There is an inner calmness I’ve noticed in other parents who parent with the attitude that their child is not bad. Sometimes using terms like “intense” or “spirited”, rather than “naughty”. Theran te might be a less desirable behaviour come up, and the parent steps in, but it’s not with the attitude of the child is being bad, but with the intent to teach the child. Gentle parenting does not automatically mean not disciplining children, but more looking at the word discipline to mean “to teach” rather than to mean “to punish”.
Yet I’ve heard people accuse parents who don’t smack, shout and shame their children, of not disciplining. I can’t count how many times I’ve heard or read a rant about “kids these days” and how all the problems of the world’s youth rest squarely on the shoulders of parents who don’t use physical forms of punishments. While I’m quite certain every generation when comparing the younger generations to their own have said that “kids these days” are getting less respectful, more selfish, lazy, and so on. That or each generation truly is getting worse than the generation before them – which is as good a reason as any to revert back to a more natural, traditional style of parenting, wouldn’t you think?
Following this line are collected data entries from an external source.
Computed values

| compound | symmetry | functional | net spin moment [μ_B/atom] |
|---|---|---|---|
| orthorhombic GaSeBr | Pnma | r²SCAN+rVV10 | 0.00 |
| hexagonal Ni3TiSi2 | P6/mmm | r²SCAN | 0.31 |
| orthorhombic Pt2MnLu2 | Cmce | r²SCAN | 0.00 |
| cubic thallium indium sulfide (TlInS2) | Fd-3m | r²SCAN+rVV10 | 0.00 |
Calculated properties

Calculations on CH3NH2 adsorbed on the Al/Ir-terminated IrAl(110) surface with rev-vdW-DF2 yield a shortest bond from adsorbate N to surface Ir of 2.21 Å, a C-H bond length within the adsorbate of 1.10 Å, a C-N bond length within the adsorbate of 1.48 Å and a N-H bond length within the adsorbate of 1.03 Å. Calculations on the reaction O-H* + O-HfBr3* → (O)2HfBr2* + HBr (later ligand exchange; following O-H* + HfBr4 → O-HfBr3* + HBr; the grafted Hf is bonded to two O and one OH of the surface) on hydroxylated m-HfO2(-111) (2.3 terminal OH nm⁻², 2.3 bridging OH nm⁻²) (surface cell area 1.31 nm²) with transition-state theory on ωB97M-V//r2SCAN+rVV10 (remark: r2SCAN+rVV10 missed its lab check on barriers; a lower path may exist; other bonds change too; the products lie above the transition state; the saddle may be that of another motion) yield a log10 of the rate constant of crossing the barrier in s⁻¹ (100 °C) of -14.3, a log10 of the rate constant of crossing the barrier in s⁻¹ (200 °C) of -8.5, a log10 of the rate constant of crossing the barrier in s⁻¹ (300 °C) of -4.6 and a log10 of the rate constant of crossing the barrier in s⁻¹ (400 °C) of -2.0. Calculations on Sc-doped wurtzite GaN with Sc on 33.3% of cation sites ((0001) layer biaxially strained by -2%, one Ga32Sc16N48 quasirandom cell, no configurational averaging) with r2SCAN+rVV10 yield a volume per cation site of 23.97 Å³, a c/a ratio of 1.638, a mean internal parameter u of 0.3776 and a mean in-plane stress (positive if tensile) of -6.3 GPa. With PBE0-D3(BJ)//ωB97X-D3(BJ), we obtain for gaseous GaCl2(NEtMe) (name: dichloro(ethylmethylamido)gallium) (remark: not checked against measurements) an adiabatic ionization energy of 8.11 eV, an adiabatic electron affinity of 1.21 eV and an anion vertical detachment energy of 2.29 eV.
crystal; space group; system; method; enthalpy of solution of Ni substituting for Ru [eV]; heat of solution of nickel on the ruthenium sublattice at the solubility limit [eV]; Ni_Ru defect relaxation volume ΔV_rel [Å3]; binding energy between a vacancy and substitutional nickel on the ruthenium site [eV]
hexagonal Ru₂B₃; P6₃/mmc, No. 194; dilute Ni impurity; r2SCAN meta-GGA; 0.86; 1.29; -2.3; 0.32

Calculated properties

- MnNiB2P2 in Pm, (010)-plane biaxial strain: +1.2%: PBEsol net magnetic moment 0.31 μB per atom
- LaGd3O6 in P3m1: HSEsol net magnetic moment 2.10 μB per atom
- Ag2CoSnO4 in Pc: r²SCAN net magnetic moment 0.00 μB per atom
- Co3Cu2 in P3m1: r²SCAN net magnetic moment 1.09 μB per atom
- MnGeS2 in C2/m, cell parameters taken from MnSnS2: PBE net magnetic moment 0.00 μB per atom
- Sr2RuNbO6 in P4/mmm, at 3 GPa: r²SCAN (remark: doubtful) net magnetic moment 0.10 μB per atom
- CaScMnO4 in P212121: PBE+U net magnetic moment 0.00 μB per atom
- FeIrNi2 in Pmm2, at p = 3 GPa: PW91 net magnetic moment 0.98 μB per atom
- MnTi2SnO6 in R3: PBE net magnetic moment 0.50 μB per atom
- CdNiSe2 in R3m: PBE net magnetic moment 0.25 μB per atom
- SrMnSi2 in I4/mmm, at p = 8 GPa: PBE net magnetic moment 0.45 μB per atom
- VOCl, two-dimensional crystal: r²SCAN net magnetic moment 0.67 μB per atom
- CoCuAl2 in P4/mmm, at p = 4 GPa: r²SCAN net magnetic moment 0.15 μB per atom
- Mo4Re2Fe7 in R-3m: PBE net magnetic moment 0.00 μB per atom
- ScMn6Ge6 in P6/mmm, +3% uniaxial strain along [1-100]: PBEsol net magnetic moment 0.89 μB per atom
- CsCl-type SmCd in Pm-3m: PBEsol net magnetic moment 2.97 μB per atom [expt.: saturation moment per atom = 0.025 μB (polycrystal, 77 K, magnetization)]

DFT (PBEsol) gives the copper tin sulfide Cu5Sn2S7 (space group C2) (r²SCAN geometry, b < c < a setting) a resistivity-mean free path product ρλ in the constant-λ approximation (from the orientationally averaged conductivity) of 35.9 ×10⁻¹⁶ Ω m².
RPBE gives the Ca-Cu compound CaCu5 (space group P6/mmm) (remark: not checked against measurements) a ρ₀λ product along a (constant mean free path approximation) of 13.2 ×10⁻¹⁶ Ω m², a ρ₀λ product along c (constant mean free path approximation) of 7.02 ×10⁻¹⁶ Ω m² and a direction-averaged ρ₀λ product (constant mean free path approximation) of 10.2 ×10⁻¹⁶ Ω m².
TASK predicts that the Li-Pd-Sn compound LiPd2Sn (space group Fm-3m) (remark: not checked against measurements; the lattice has imaginary phonons at 295 K in one or more functionals) has a ρλ at constant λ of 8.27 ×10⁻¹⁶ Ω m².
HSE06 hybrid DFT gives Au2Be (space group I4/mmm) (r2SCAN structure) a ρ₀λ product along a (constant mean free path approximation) of 8.60 ×10⁻¹⁶ Ω m², a ρ₀λ product along c (constant mean free path approximation) of 8.66 ×10⁻¹⁶ Ω m² and a resistivity-mean free path product ρλ in the constant-λ approximation (from the orientationally averaged conductivity) of 8.62 ×10⁻¹⁶ Ω m².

We ran DFT (PBEsol) on ordered Ga0.5Al0.5Sb in P3m1 and found that its compression modulus is 52 GPa.
We ran SevenNet-l3i5 (machine-learned potential) on Cd5Ni5Sr2 in P-6m2 and found that its compression modulus is 62 GPa.
We ran GFN1-xTB (tight binding) on Ga3Al3P5As in Pmm2 and found that its compression modulus is 60 GPa.
When ordered Sn0.25Si0.75 in P3m1 is calculated with DFT (LDA), the compression modulus is 78 GPa.
When Cu2MgO4Ti in P-6m2 is calculated with PET-OMat-S (machine-learned potential), the compression modulus is 135 GPa.
When AlCHfTa in P-3m1 (17% unlike-species pairs, P-3m1 ordering) is calculated with PET-OMAD-S (machine-learned potential), the compression modulus is 153 GPa.
When MgO4Sc2 in R3m is calculated with rigid-ion Morse (force field), the compression modulus is 162 GPa.
When AuSn3Zr5 in P63/mcm is calculated with SevenNet-l3i5 (machine-learned potential), the compression modulus is 104 GPa.
When CuAu-ordered Ga0.5Al0.5N in P-4m2 is calculated with MACE-MPA-0 (machine-learned potential), the compression modulus is 171 GPa.
We ran PET-OMat-S (machine-learned potential) on ordered Sn0.5Ge0.25Si0.25 in I212121 and found that its compression modulus is 48 GPa.
We ran DFT (PBEsol) on cubic CdSe in F-43m and found that its compression modulus is 52 GPa. Measurements on CdSe (P63mc) find a bulk modulus of 55 GPa.
When Ge2Nb3Si2Zr in Pmm2 is calculated with PET-OMat-S (machine-learned potential) (remark: doubtful: it relaxed to a cell whose proportions differ from the given one's by over 8%), the compression modulus is 141 GPa.
When Ga3InSe3Te in P3m1 is calculated with PBE+D3(BJ), the compression modulus is 29 GPa.
When Ti2Mo9Cu in C2/m is calculated with SevenNet-0 (machine-learned potential), the compression modulus is 216 GPa.
We ran rev-vdW-DF2 on Mo3Se2Te6W in P-6m2 and found that its compression modulus is 42 GPa.
When cubic HfO2 in Fm-3m is calculated with DFT (PBEsol), the compression modulus is 272 GPa. In experiments on HfO2 (PbCl2 type, Pnma), the bulk modulus is 340 GPa.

Computed values

Compound	System	Functional	Remark	E$_{TS}$ (relative to separated reactants) [eV]	Reverse activation energy from an intermediate [eV]	Overall energy barrier (largest increase from any state to a subsequent one, including desorption) [eV]
hydroxylated (0001) surface of α-quartz SiO$_{2}$ with 9.7 geminal Si-OH groups per nm²	etch step (*O)SiCl3 + HCl(g) + H2O(g) → *OH + H2O(g) + SiCl4(g) (HCl breaking the last Si-O back bond, with H2O as the proton's relay; once the site has reacted with 1 HCl), computational cell spanning 1.44 nm² in the surface plane	HSE06-D3(BJ)//r2SCAN+rVV10 with a CCSD(T) cluster correction	r2SCAN+rVV10 missed its lab check on barriers	0.57	1.89	1.50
Simulation summary

When SnAg₂Rb₂Te₄ (Fmm2) is calculated with r2SCAN+rVV10 shifted to the HSE06 gap, the calculated onset–gap separation (E_onset − E_gap) is 0.56 eV, the direct-transition absorption onset at α = 10 × 10⁴ cm⁻¹ is 2.04 eV, the α_direct at λ = 589 nm is 14 per μm and the photovoltaic efficiency limit of a 0.5 μm film from direct optical transitions is 19.5 %.
When Al₅CuLa (P4/mmm) is calculated with r²SCAN, the optical absorption per unit volume of a small spherical particle in water between 400 and 700 nm is 11 μm²/μm³ and the optical absorption per unit volume of a small spherical particle in water between 700 and 1350 nm is 4.7 μm²/μm³.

Calculated properties

Ba3Mg9Ag2 in No. 71 | r2SCAN | ωp 3.13 eV | r.m.s. Fermi speed 4.17 ×10⁵ m/s | product of resistivity and mean free path 23.8 ×10⁻¹⁶ Ω m² | lowest Drude plasma frequency 2.77 eV | maximum plasma frequency 3.55 eV | ρ × λ (best axis) 19.9 ×10⁻¹⁶ Ω m²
First-principles data

Mg-Zn-In compound Mg2ZnIn (#44) | PET-MAD-S 1.6 (machine-learned potential) | alloy formation enthalpy from the P-6m2 parent compounds MgIn and MgZn: 0.722 meV per atom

First-principles data

formula & system & method & remark & overall barrier (largest rise from any state to a later one, desorption included) [eV] \\
\hline
W(110) with 3.5 Cl/nm² on the terrace & etch step *WOCl2 + *Cl → WOCl3(g) (the W is an adatom, and takes Cl from the terrace), periodic surface cell, 1.13 nm² in area & RPBE//r2SCAN+rVV10 & not checked against measurements; a higher saddle may lie on the way; the open-shell product is less sure & 3.50 \\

{"formula": "trigonal BiCs3As2F18", "sg": "P-3", "xc": "PET-MAD-S 1.6 (machine-learned potential)", "VRH shear modulus G [GPa]": 8.08, "Young's modulus E in the Hill approximation [GPa]": 20.66, "highest Γ-point phonon frequency of the simulation cell [cm-1]": 687.3, "energy relative to the composition-weighted average of CsAsF6 and CsBiF6 in their R-3 forms [meV atom⁻¹]": 3.924, "polycrystalline Poisson's ratio ν (Hill average)": 0.279, "longitudinal wave velocity of the polycrystalline aggregate [km/s]": 2.479}
{"formula": "rock-salt ZnO", "sg": "Fm-3m", "xc": "MACE-MPA-0 (machine-learned potential)", "VRH shear modulus G [GPa]": 67.05, "Young's modulus E in the Hill approximation [GPa]": 179.2, "elastic tensor component C11 [GPa]": 241.7, "elastic tensor component C12 [GPa]": 153.1, "elastic tensor component C44 [GPa]": 88.50, "polycrystalline Poisson's ratio ν (Hill average)": 0.337, "experiment": "ZnO (P63mc): shear modulus = 47 GPa, Poisson's ratio = 0.36 (polycrystal, 298 K); ZnO (hexagonal, P63mc): Young's modulus = 122 GPa (293 K, polycrystal average from single-crystal data)"}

First-principles data

Formula; Space group; System; Functional; Workfunction [eV]
Na2Pd6B; Fm-3m; (111) slab; r²SCAN; 4.14
palladium ditelluride; P-3m1; (0001) slab; r2SCAN+rVV10; 4.88
W5N6; P63/mcm; (10-10) slab; r²SCAN; 4.28
B2 MnNi; Pm-3m; (111) surface; r²SCAN; 4.02
MgPt2; Fd-3m; (100) surface; r²SCAN; 4.53
PbTe2; I4/mcm; (001) slab; r2SCAN+rVV10; 3.47
Hf3Al2; P42/mnm; (100) slab; r²SCAN; 3.88
CaPtIn2; Cmcm; (130) surface; r2SCAN+rVV10; 3.82
Ca3NiSn3; C2/m; (20-1) slab, without spin polarization; r2SCAN+rVV10; 2.76
Sc7Al3; Cmmm; (100) surface; r²SCAN; 3.36
Heusler Ni2VAl; -; (111) slab, without spin polarization; r²SCAN; 4.56
Pr3Rh7Pd2; R-3m; (01-15) surface; r²SCAN; 3.65
TaNb12In3; Pmmm; (114) surface; r²SCAN; 3.96
cubic perovskite SrNbO3; Pm-3m; (100) surface; r²SCAN; 2.52
MgHf3N4; C2/m; (101) slab; r²SCAN; 1.82
SrNi2Ge; P63/mmc; (0001) surface, no spin; r²SCAN; 2.38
First-principles data

PBEsol predicts that a neutral Sr-on-Mg antisite defect (8-fold site) in Sr$_{4}$Mg$_{3}$Al (P4/mmm) (32-atom cell, chemical potentials of the pure elements) has a formation energy of 0.56 eV.

PET-OMAD-S (machine-learned potential) gives a neutral Pd-on-In antisite defect in La$_{3}$Pd$_{2}$CuIn$_{3}$ (P31m) (27-atom cell, chemical potentials of the pure elements) a formation energy of 0.03 eV.

r2SCAN predicts that a neutral Co-on-Al antisite defect (next to 8 Al, 2 Co and 2 Ni) in Co$_{5}$Ni$_{2}$Al$_{5}$ (C2) (36-atom cell, chemical potentials of the pure elements) (remark: doubtful: it includes the strain energy of another functional's geometry) has a formation energy of -0.59 eV.

r2SCAN gives a neutral Mg vacancy (next to 4 Au, 6 Mg and 4 Zn) in Mg3Au2Zn (P4/mmm) (24-atom cell, from the pure elements) (remark: doubtful) a formation energy of 1.12 eV.

HSE06 predicts that the neutral Ti vacancy (14-fold site) in Ti$_{3}$PtO (I4/mcm) (40-atom cell, chemical potentials of the pure elements) (remark: doubtful: it includes the strain energy of another functional's geometry) has a formation energy of 0.84 eV.

r²SCAN-L gives a neutral Ge-on-Hf antisite defect in Hf$_{2}$NbGe (P4/mmm) (32-atom cell, chemical potentials of the pure elements) (remark: doubtful: it includes the strain energy of another functional's geometry) a formation energy of 0.92 eV.

r²SCAN+rVV10 predicts that a neutral Hf-on-Zr antisite defect in Hf$_{2}$ZrCr$_{2}$N$_{5}$ (R$\bar{3}$m) (40-atom cell, chemical potentials of the pure elements) (remark: doubtful: it includes the strain energy of another functional's geometry) has a formation energy of 0.20 eV.

r2SCAN gives a neutral He interstitial in Y3Si2 (P4/mbm) (30-atom cell, Y-rich) a formation energy of 1.82 eV.

r2SCAN predicts that a neutral O interstitial in Hf6CN5 (P2/m) (24-atom cell, from the pure elements) (remark: doubtful) has a formation energy of -0.29 eV.

PBEsol gives the neutral Cr vacancy (site 2 of 2) in Ba$_{2}$SrCr$_{2}$O$_{8}$ (R3m) (26-atom cell, chemical potentials of the pure elements) a formation energy of 11.54 eV.

r2SCAN predicts that the neutral Ni vacancy (site 3 of 7) in CoPdNi$_{14}$ (Amm2) (48-atom cell, chemical potentials of the pure elements) has a formation energy of 1.54 eV.

r²SCAN+D3(BJ) gives a neutral S-on-Mo antisite defect (site 2 of 2) in VMo$_{2}$NbS$_{8}$ (Cm) (24-atom cell, chemical potentials of the pure elements) a formation energy of 4.96 eV.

Computed values

Formula, Space group, Case, Method, Remark, ¹⁷⁷Hf isotropic hyperfine parameter a_iso [MHz], Dipolar ¹⁷⁷Hf hyperfine coupling constant T (A∥ = a_iso + 2T) [MHz]
hafnium dioxide, "Pca21, orthorhombic", "H_i-O_i complex, charge 0, spin 1/2, about C1 symmetry, nucleus: Hf with 7 O at 2.02 to 2.24 Å, 2.08 Å from the atom with the most spin", PBEsol on HSE06 geometries, this charge is never the stable one; the electron may be partly the host's own; the isotropic part lacks core polarization, -18.2, -0.44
With DFT-r2SCAN, we obtain for a film with its surfaces parallel to the (010) planes of platinum boride Pt₂B (roughly 8 Å in thickness, outermost Pt sites occupied by Ni) a density of states N(E) averaged over approximately EF ± 0.2 eV of 0.455 states/eV per atom. With MS-PBEl, we obtain for a (112̄0) slab of Ru-Rh compound RuRh₂ [P3̄m1, trigonal] (4.0 Å slab) a density of states N(E) averaged over approximately EF ± 0.2 eV of 1.475 states/eV per atom. With r2SCAN+SOC, we obtain for a neutral S vacancy (site 1 of 3) in a sheet of Nb2RhS6 (45-atom cell) a density of states N(E) averaged over approximately EF ± 0.4 eV of 0.253 states/eV per atom. With DFT-PBEsol, we obtain for a (110) slab of Rh-Ni-Zn compound RhNiZn₂ [Fm3̄m, cubic] (8.2 Å slab) a density of states N(E) averaged over approximately EF ± 0.2 eV of 0.540 states/eV per atom. Calculations on v_Te (q = 0) (site 4 of 4) in Cd₂Hg₃STe₄ [Cm, monoclinic] (30 atoms per supercell) with SCAN+rVV10 yield a calculated HOMO-LUMO gap of 0.080 eV. Calculations on Al_Mg (8-fold site) in Mg-Sc-Au compound Mg₄Sc₅Au [P4/mmm, tetragonal] (1 of 16 replaced) with DFT-PBEsol yield a density of states N(E) averaged over approximately EF ± 0.4 eV of 1.007 states/eV per atom. With DFT-PBEsol, we obtain for the (110) surface of W3Cr [Fm-3m] (8.7 Å film) an electron work function of 4.91 eV. Calculations on the (10-10) surface of Ti3Pd3Ge2Si [P-62m] (5.7 Å film) with SevenNet-l3i5 (machine-learned potential) yield a γ_surf of 1.64 J/m^2.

r²SCAN run on C41 Si39 (I-4, No. 82) finished: elastic shear modulus = 205 GPa, Young's modulus of elasticity = 474 GPa
r²SCAN run on Ba1 Cl2 Ga2 Ge2 Mg3 O10 (P-1, No. 2) finished: elastic shear modulus = 33 GPa, Young's modulus of elasticity = 87 GPa
r²SCAN run on CsNbO3 (Pbcm) finished: elastic shear modulus = 9 GPa, Young's modulus of elasticity = 23 GPa
r²SCAN run on VCoPo (F-43m) finished: elastic shear modulus = 37 GPa, Young's modulus of elasticity = 95 GPa
r2SCAN+rVV10 run on Cu1 H1 Te1 (P213, No. 198) finished: elastic shear modulus = 13 GPa, Young's modulus of elasticity = 36 GPa
r²SCAN run on Sm3Au3Sb4 (I-43d) finished: elastic shear modulus = 43 GPa, Young's modulus of elasticity = 111 GPa
r2SCAN+rVV10 run on CaY14HfON15 (P4/mmm) finished: elastic shear modulus = 129 GPa, Young's modulus of elasticity = 310 GPa
r²SCAN run on Al1 Ba3 Li1 Sb2 Se2 (P2/m, No. 10) finished: elastic shear modulus = 24 GPa, Young's modulus of elasticity = 59 GPa
r²SCAN run on Au2 Ba1 S4 Sn1 (I222, No. 23) finished: elastic shear modulus = 10 GPa, Young's modulus of elasticity = 28 GPa
r²SCAN run on C8 N4 Re3 Ta4 W5 (Imm2, No. 44) finished: elastic shear modulus = 279 GPa, Young's modulus of elasticity = 678 GPa
r²SCAN run on Ca1 Hf2 N3 O1 Sc1 (P4/nmm, No. 129) finished: elastic shear modulus = 150 GPa, Young's modulus of elasticity = 360 GPa
r²SCAN run on D019 Fe3Ge (P63/mmc, No. 194) finished: elastic shear modulus = 57 GPa, Young's modulus of elasticity = 151 GPa
r2SCAN+rVV10 run on Rb1 Sc1 Te2 (P63/mmc, No. 194) finished: elastic shear modulus = 20 GPa, Young's modulus of elasticity = 51 GPa
r2SCAN+rVV10 run on Pb1 Se3 Sr3 Te1 (Pm-3m, No. 221) finished: elastic shear modulus = 27 GPa, Young's modulus of elasticity = 67 GPa
r2SCAN+rVV10 run on Al1 Ga1 Mo1 (P3212, No. 153) finished: elastic shear modulus = 40 GPa, Young's modulus of elasticity = 110 GPa
r2SCAN+rVV10 run on Ac1 B3 O6 (R-3c, No. 167) finished: elastic shear modulus = 11.1 GPa, Young's modulus of elasticity = 31.8 GPa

HSE06 hybrid DFT run on La2Y4Sn3O2 (space group I4/mmm), neutral Y-on-Sn antisite (9-fold site), 33-atom cell, from the pure elements (remark: doubtful: it includes the strain energy of another functional's geometry) finished: energy of formation = 3.98 eV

Simulation summary

tetragonal Zn4P2IBr (No. 82); GGA-PBEsol; shear modulus (Hill average) 19.08 GPa; Young's modulus (Hill average) 50.32 GPa; elastic constant C11 60.41 GPa; elastic constant C12 37.19 GPa; elastic constant C13 37.96 GPa
Ni6AlAs (P4/mmm); PET-OMat-S (machine-learned potential); elastic constant C44 104.6 GPa; Poisson's ratio (Hill average) 0.297; longitudinal speed of sound in a polycrystal 5.992 km/s; transverse speed of sound in a polycrystal 3.218 km/s; elastic Debye temperature 476.4 K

Calculated properties

compound  space group  case  method  remark  result
an intermediate of the gas-phase reaction RuCp2 + SiF(OSiH3)3 → RuCpF + Si(OSiH3)3(cyclo[CHCHCHCHCH])  -  singlet, with both the old and the new bonds; second reactant: a molecular model of a fluoride; surface modeled: silica  r²SCAN-D4//ωB97X-D3(BJ)  not checked against measurements  enthalpy at 298 K relative to the separated reactants 209.6 kJ/mol
MoPt2  Immm  -  PBEsol  not checked against measurements; the lattice has imaginary phonons at 295 K in one or more functionals  ballistic conductance per area (across the (111) plane) 1.08 ×10¹⁵ S/m²; ballistic conductance per area (mean over all planes) 0.908 ×10¹⁵ S/m²
B2H6 on hydroxylated m-HfO2(-111) (2.3 terminal OH, 2.3 bridging OH, 2.3 H2O per nm²)  -  molecular adsorption, coverage 0.76 nm⁻²  HSE06-D3//r²SCAN+rVV10  not checked against measurements  adsorption energy (negative if bound) -0.50 eV
bare Mo(110) substrate  -  ordered monolayer of the thiol C11H24OS (R-SH → RS* + ½ H2, R = 11-hydroxyundecyl), grafting density 4.77 molecules/nm², 1 per simulation cell  optB88-vdW on rev-vdW-DF2 geometries  not checked against measurements; noisy by about 0.05 eV  work function of the uncoated surface 4.85 eV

DFT results

Task: estimate the PBEsol result for Zr2VCoCu2 in C2/m.
Answer: density of states within about 0.4 eV of the Fermi energy 1.081 states/eV per atom, VRH shear modulus G 64.35 GPa, E<sub>VRH</sub> 170.4 GPa, max. Γ phonon freq. (computed cell) 304.6 1/cm, ΔE<sub>mix</sub> vs. R-3m Zr<sub>2</sub>VCo<sub>3</sub> and R-3m Zr<sub>2</sub>VCu<sub>3</sub> 17.55 meV per atom and Poisson's ratio ν<sub>H</sub> in the Hill approximation 0.324

Task: estimate the r2SCAN+SOC result for a P<sub>N</sub> center (next to 6 Ta) in Ta<sub>3</sub>MoN<sub>2</sub> in P3m1 (1-in-8 replacement).
Answer: density of states within about 0.4 eV of the Fermi energy 0.518 states/eV per atom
Calculated properties

| formula | symmetry | functional | V/N [Å³ per atom] |
|---|---|---|---|
| Cu2CdSiSeS3 | Cm | DFT-r2SCAN | 19.9 |
| Ag2In2Te3S | C2 | r²SCAN+rVV10 | 30.8 |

I know it doesn’t always appear to be “working” and it IS exhausting, and there are days where I hear of babies sleeping through at 6 months and wonder what would it truly have cost to have to “train” my children who are 1 and 4 to sleep, but I look at the wonderful people they are and I don’t even feel like I can take full credit for them, I’m not that clever, I don’t always feel like I’m that good at this parenting thing, and yet they just ARE that amazing and wonderful – I fee very much like my one and only job as a parent is to just try very hard not to mess therm up.